▶ [What is expected]:
From the entries below, return exactly the lines beginning at the one that contains "orthorhombic ZrSi3O8 (space" and ending at the one that contains "trigonal SiC (carborundum)", both of them included, and only those lines.

--- Data listing ---

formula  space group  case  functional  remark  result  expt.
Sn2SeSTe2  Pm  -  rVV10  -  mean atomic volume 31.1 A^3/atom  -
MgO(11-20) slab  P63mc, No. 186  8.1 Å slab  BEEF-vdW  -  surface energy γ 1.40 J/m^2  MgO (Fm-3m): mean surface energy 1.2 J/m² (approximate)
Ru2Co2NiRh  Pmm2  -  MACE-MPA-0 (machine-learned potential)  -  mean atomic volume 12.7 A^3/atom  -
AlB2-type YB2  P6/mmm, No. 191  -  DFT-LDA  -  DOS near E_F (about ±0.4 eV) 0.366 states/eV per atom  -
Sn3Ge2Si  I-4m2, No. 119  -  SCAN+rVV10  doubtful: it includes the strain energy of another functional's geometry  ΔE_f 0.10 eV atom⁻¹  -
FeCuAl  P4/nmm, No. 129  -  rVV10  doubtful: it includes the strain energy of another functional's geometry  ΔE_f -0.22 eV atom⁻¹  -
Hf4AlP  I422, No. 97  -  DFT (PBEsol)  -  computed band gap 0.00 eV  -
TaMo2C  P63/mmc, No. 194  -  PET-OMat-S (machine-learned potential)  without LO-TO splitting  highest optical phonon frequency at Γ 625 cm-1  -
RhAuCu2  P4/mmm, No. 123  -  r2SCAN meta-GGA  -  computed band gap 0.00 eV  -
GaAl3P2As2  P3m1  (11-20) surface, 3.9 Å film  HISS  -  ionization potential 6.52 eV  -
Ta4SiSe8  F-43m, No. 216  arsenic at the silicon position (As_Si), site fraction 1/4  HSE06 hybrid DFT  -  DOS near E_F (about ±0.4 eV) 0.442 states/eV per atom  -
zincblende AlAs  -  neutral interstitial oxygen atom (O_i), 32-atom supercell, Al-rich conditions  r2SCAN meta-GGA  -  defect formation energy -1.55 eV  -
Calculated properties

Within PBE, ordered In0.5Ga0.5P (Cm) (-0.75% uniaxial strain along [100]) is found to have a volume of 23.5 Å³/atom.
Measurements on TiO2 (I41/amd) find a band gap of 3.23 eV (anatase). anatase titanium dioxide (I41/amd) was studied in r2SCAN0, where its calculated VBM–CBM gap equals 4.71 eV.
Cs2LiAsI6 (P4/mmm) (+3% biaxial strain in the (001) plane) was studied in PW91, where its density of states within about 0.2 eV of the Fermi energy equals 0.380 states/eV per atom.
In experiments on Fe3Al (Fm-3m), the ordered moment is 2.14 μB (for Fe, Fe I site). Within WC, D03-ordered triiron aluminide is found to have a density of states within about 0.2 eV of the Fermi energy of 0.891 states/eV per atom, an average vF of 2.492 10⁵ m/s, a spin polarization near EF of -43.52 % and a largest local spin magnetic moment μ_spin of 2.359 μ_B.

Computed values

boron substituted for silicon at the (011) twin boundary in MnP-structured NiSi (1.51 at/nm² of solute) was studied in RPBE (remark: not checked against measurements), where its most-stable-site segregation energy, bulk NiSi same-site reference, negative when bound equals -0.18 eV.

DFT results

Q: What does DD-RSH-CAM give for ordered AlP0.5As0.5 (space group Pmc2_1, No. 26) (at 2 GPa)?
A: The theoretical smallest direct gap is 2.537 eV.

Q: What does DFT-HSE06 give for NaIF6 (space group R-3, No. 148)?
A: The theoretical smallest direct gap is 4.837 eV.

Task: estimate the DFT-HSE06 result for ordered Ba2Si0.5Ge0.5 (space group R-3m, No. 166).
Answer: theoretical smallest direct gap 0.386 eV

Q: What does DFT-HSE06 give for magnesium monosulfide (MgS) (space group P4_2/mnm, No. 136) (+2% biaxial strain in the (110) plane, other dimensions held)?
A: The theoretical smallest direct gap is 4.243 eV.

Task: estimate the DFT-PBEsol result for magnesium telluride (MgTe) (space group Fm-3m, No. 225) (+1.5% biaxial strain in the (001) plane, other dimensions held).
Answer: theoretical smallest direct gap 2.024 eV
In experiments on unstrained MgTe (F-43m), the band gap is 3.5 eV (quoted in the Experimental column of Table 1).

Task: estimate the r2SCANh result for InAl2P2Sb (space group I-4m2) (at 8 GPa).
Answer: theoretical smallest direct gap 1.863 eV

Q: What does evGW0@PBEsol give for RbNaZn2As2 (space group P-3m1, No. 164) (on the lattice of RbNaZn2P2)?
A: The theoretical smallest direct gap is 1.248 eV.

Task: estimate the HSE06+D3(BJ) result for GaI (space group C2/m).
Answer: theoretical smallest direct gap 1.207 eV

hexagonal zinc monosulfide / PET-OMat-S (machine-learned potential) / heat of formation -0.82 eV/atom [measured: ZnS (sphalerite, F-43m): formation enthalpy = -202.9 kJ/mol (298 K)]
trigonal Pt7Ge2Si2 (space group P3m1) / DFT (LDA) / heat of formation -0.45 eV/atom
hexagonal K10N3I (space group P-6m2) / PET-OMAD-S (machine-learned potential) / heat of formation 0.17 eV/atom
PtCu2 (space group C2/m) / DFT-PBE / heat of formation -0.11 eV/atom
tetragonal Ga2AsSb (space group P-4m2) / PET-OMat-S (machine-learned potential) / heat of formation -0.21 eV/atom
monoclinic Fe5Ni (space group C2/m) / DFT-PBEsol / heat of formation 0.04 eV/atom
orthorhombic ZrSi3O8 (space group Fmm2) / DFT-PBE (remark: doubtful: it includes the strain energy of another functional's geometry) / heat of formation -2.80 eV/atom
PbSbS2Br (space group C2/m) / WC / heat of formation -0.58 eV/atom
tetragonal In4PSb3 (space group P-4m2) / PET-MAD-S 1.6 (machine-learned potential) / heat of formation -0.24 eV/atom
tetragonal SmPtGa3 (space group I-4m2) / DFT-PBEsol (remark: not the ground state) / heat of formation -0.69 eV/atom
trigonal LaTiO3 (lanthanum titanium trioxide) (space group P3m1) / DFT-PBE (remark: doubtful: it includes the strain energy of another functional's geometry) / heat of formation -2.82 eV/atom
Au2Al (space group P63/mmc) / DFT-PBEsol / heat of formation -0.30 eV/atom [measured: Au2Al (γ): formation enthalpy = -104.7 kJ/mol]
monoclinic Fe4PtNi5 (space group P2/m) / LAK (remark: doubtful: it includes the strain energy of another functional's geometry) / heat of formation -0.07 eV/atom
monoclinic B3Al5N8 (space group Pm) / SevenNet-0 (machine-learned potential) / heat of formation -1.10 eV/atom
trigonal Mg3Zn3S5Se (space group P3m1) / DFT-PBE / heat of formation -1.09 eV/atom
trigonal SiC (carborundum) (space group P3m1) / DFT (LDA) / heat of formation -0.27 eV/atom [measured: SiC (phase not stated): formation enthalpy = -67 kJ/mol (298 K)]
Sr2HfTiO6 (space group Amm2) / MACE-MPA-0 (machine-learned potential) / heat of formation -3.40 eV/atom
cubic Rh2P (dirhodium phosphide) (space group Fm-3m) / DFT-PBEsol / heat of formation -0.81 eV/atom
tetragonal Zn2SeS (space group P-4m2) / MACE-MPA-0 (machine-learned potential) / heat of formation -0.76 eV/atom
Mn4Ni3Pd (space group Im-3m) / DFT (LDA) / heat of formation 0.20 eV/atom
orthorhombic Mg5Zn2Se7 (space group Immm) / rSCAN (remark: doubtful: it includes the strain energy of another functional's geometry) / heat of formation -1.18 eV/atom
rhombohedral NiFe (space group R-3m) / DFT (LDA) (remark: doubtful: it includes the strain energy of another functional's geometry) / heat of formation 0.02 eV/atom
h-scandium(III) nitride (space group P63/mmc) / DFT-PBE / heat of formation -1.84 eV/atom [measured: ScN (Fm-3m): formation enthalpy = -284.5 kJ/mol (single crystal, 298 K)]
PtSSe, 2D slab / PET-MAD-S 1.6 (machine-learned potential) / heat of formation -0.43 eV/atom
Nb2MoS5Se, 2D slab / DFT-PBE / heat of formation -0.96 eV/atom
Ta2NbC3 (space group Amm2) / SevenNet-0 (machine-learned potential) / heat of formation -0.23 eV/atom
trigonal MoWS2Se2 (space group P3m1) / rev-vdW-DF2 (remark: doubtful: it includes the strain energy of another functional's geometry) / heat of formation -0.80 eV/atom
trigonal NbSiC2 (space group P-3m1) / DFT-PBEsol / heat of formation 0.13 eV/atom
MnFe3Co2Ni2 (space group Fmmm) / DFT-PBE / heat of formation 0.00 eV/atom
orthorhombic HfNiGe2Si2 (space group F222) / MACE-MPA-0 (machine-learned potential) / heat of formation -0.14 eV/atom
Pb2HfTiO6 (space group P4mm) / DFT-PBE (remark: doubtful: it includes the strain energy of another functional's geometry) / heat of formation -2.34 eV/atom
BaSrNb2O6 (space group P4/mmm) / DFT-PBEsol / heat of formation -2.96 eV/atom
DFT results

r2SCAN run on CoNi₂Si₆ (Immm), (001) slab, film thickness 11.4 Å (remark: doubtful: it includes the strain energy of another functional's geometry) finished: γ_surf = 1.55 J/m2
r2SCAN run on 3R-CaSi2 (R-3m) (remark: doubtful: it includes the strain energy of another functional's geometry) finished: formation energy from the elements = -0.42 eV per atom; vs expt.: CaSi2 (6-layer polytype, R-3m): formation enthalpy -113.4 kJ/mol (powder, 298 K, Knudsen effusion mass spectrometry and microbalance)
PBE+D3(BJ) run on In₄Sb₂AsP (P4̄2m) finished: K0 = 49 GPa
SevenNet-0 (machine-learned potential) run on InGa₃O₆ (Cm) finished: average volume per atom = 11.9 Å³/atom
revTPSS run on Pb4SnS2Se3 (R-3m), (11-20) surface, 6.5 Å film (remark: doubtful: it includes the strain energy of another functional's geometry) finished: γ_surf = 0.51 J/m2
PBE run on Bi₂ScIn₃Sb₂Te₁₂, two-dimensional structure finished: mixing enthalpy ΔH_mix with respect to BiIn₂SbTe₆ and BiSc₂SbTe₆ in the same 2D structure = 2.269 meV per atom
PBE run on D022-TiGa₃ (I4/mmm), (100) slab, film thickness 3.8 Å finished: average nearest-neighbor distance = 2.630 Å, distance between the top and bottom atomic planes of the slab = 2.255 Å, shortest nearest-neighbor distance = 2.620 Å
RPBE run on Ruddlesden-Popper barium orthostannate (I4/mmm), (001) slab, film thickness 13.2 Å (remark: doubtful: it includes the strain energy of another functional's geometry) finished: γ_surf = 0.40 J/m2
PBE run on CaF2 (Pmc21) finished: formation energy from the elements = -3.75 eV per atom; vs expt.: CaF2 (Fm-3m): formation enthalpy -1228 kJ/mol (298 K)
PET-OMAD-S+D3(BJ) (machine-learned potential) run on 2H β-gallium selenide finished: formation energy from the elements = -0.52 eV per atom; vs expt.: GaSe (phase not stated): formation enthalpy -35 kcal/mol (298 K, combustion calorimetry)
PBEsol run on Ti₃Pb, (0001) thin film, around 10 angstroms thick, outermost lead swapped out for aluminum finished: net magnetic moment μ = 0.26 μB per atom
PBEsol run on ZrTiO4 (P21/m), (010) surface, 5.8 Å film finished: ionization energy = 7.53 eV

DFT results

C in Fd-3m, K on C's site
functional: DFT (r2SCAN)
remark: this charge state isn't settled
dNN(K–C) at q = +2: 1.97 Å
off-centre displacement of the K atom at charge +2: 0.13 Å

---

▶ [Output of the exercise]:
orthorhombic ZrSi3O8 (space group Fmm2) / DFT-PBE (remark: doubtful: it includes the strain energy of another functional's geometry) / heat of formation -2.80 eV/atom
PbSbS2Br (space group C2/m) / WC / heat of formation -0.58 eV/atom
tetragonal In4PSb3 (space group P-4m2) / PET-MAD-S 1.6 (machine-learned potential) / heat of formation -0.24 eV/atom
tetragonal SmPtGa3 (space group I-4m2) / DFT-PBEsol (remark: not the ground state) / heat of formation -0.69 eV/atom
trigonal LaTiO3 (lanthanum titanium trioxide) (space group P3m1) / DFT-PBE (remark: doubtful: it includes the strain energy of another functional's geometry) / heat of formation -2.82 eV/atom
Au2Al (space group P63/mmc) / DFT-PBEsol / heat of formation -0.30 eV/atom [measured: Au2Al (γ): formation enthalpy = -104.7 kJ/mol]
monoclinic Fe4PtNi5 (space group P2/m) / LAK (remark: doubtful: it includes the strain energy of another functional's geometry) / heat of formation -0.07 eV/atom
monoclinic B3Al5N8 (space group Pm) / SevenNet-0 (machine-learned potential) / heat of formation -1.10 eV/atom
trigonal Mg3Zn3S5Se (space group P3m1) / DFT-PBE / heat of formation -1.09 eV/atom
trigonal SiC (carborundum) (space group P3m1) / DFT (LDA) / heat of formation -0.27 eV/atom [measured: SiC (phase not stated): formation enthalpy = -67 kJ/mol (298 K)]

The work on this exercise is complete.